The Grand Indira Melodrama

Updated: Feb 27, 2025

The Congress’ extreme reaction over a casual remark on Indira Gandhi which brought the Rajasthan Assembly to a standstill is political theatre at its most unconvincing.

Rajasthan Assembly
Rajasthan

In a bizarre display of political melodrama, the Congress party in Rajasthan has spent nearly a week in turmoil over a relatively innocuous remark about Indira Gandhi. A comment by state minister and BJP leader Avinash Gehlot referring to the former prime minister as “your dadi” (grandmother) provoked an outsized reaction, leading to multiple adjournments of the Rajasthan Assembly followed by mass protests, and the suspension of six Congress MLAs. That a passing reference to the late PM in the context of a budget discussion could ignite such a storm reveals a deeper malaise within the Congress ranks as a party more eager to defend its legacy with performative outrage than engage in substantive political opposition.

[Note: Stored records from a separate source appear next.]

First-principles data

The point defect V_{O}^× (site 1 of 3) in Y3O4Cl in Cmcm (supercell size: 32 atoms, reference: pure elements) was studied in vdW-DF-C09 (remark: doubtful: it includes the strain energy of another functional's geometry), where its formation energy equals 7.2 eV.

The point defect Cu_{Hg} in Cd2Hg2SeTe3 in Pmm2 (site fraction 1/8) was studied in r2SCAN, where its substitution energy equals 0.5 eV.

Within HISS, the (110) surface of Y5Ir4Ni in P4/mmm (7.1 Å film) (remark: doubtful: it includes the strain energy of another functional's geometry) is found to have a surface energy of 1.6 J/m².

Within PBEsol, the point defect V_{Ir}^× (site 1 of 2) in intermetallic MgIr3 in I4/mmm (in the iridium-rich limit, using a cell of 32 atoms) is found to have a formation energy of 2.3 eV.

The point defect Ge_{B} in Ca3BPO3 in P63/mmc (site fraction 1/6) was studied in r2SCAN+rVV10, where its net spin moment of the cell equals 1 μB and its largest spin moment on one atom equals 0.118 μB.

The point defect Lu_{Ba} in hexagonal perovskite BaNiO3 (site fraction 1/6) was studied in HSE06, where its substitution energy equals -1.3 eV.

Sn substituting for Zn (6-fold site) in Y2AuZn5 in P21/m (1 in 20) was studied in HSE06, where its substitution energy equals -0.3 eV.

Within r2SCAN, the point defect Si_{As} (site 2 of 3) in In4Al3P4As3 in Cm (site fraction 1/9) is found to have a substitution energy of 1.9 eV.

Within PBEsol, the (100) surface of GaAl2PAs2 in Immm (3.6 Å film) is found to have a surface energy of 0.5 J/m².

Within vdW-DF3-opt1, the intermetallic NiCu2Al3(110) surface in P4/mmm (10.4 Å thick film) (remark: doubtful: it includes the strain energy of another functional's geometry) is found to have a surface energy of 1.3 J/m².

Within HSE06, the intermetallic BaCa3Pd(10-10) surface in P63/mmc (7.0 Å thick film) (remark: doubtful: it includes the strain energy of another functional's geometry) is found to have a surface energy of 0.4 J/m².

Co substituting for Ti (12-fold site) in Ti5Te4 in I4/m (20% Co) was studied in HSE06, where its net spin moment of the cell equals 2.66 μB and its largest spin moment on one atom equals 1.975 μB.

Within HISS, the yttrium indium phosphide Y2InP in R-3m is found to have a computed band gap of 0.0 eV.

Within HSE06, the intermetallic MgSc4PtCu2(10-10) surface in R-3m (5.4 Å thick film) (remark: doubtful: it includes the strain energy of another functional's geometry) is found to have a surface energy of 1.4 J/m².

the strontium gadolinium niobium oxide Sr2GdNbO6 in P21/c was studied in r2SCAN, where its shear modulus (Hill average) equals 72.86 GPa, its Young's modulus (Hill average) equals 187.0 GPa, its largest spin moment on one atom equals 6.903 μB and its Poisson's ratio (Hill average) equals 0.283.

The episode began during a routine Question Hour on February 21, when Gehlot made the comment while pointing out that yet another scheme had been named after Indira Gandhi. The Congress instantly erupted, treating the remark as a grave insult to their revered leader. In the ensuing chaos, the House was adjourned thrice, and six MLAs, including state party chief Govind Singh Dotasra, were suspended. Rather than de-escalating, the Congress escalated matters further, staging a dramatic sit-in within the Assembly and leading a large-scale protest outside the premises, complete with senior leaders and MPs in attendance. The demand? An apology from Gehlot and the revocation of the suspensions.


The Congress, increasingly relegated to the margins of Indian politics, has long relied on its dynastic past to maintain relevance. The invocation of the Nehru-Gandhi name, whether in government schemes or party rhetoric, has served as a crutch. To the Congress, any perceived slight to Indira Gandhi is not just an insult to history but a direct attack on the party’s dwindling political identity. The Rajasthan spectacle appears less about upholding Indira Gandhi’s dignity and more about proving the Congress’s continued ability to flex its muscles, however theatrically.


Meanwhile, the BJP-led Rajasthan government has played its cards shrewdly, standing firm against the Congress’s manufactured outrage. Speaker Vasudev Devnani refused to entertain the Congress’ demands, underscoring the ruling party’s unwillingness to cede ground to political theatrics. This only deepened the Congress’s frustration, leading to further adjournments and disruptions.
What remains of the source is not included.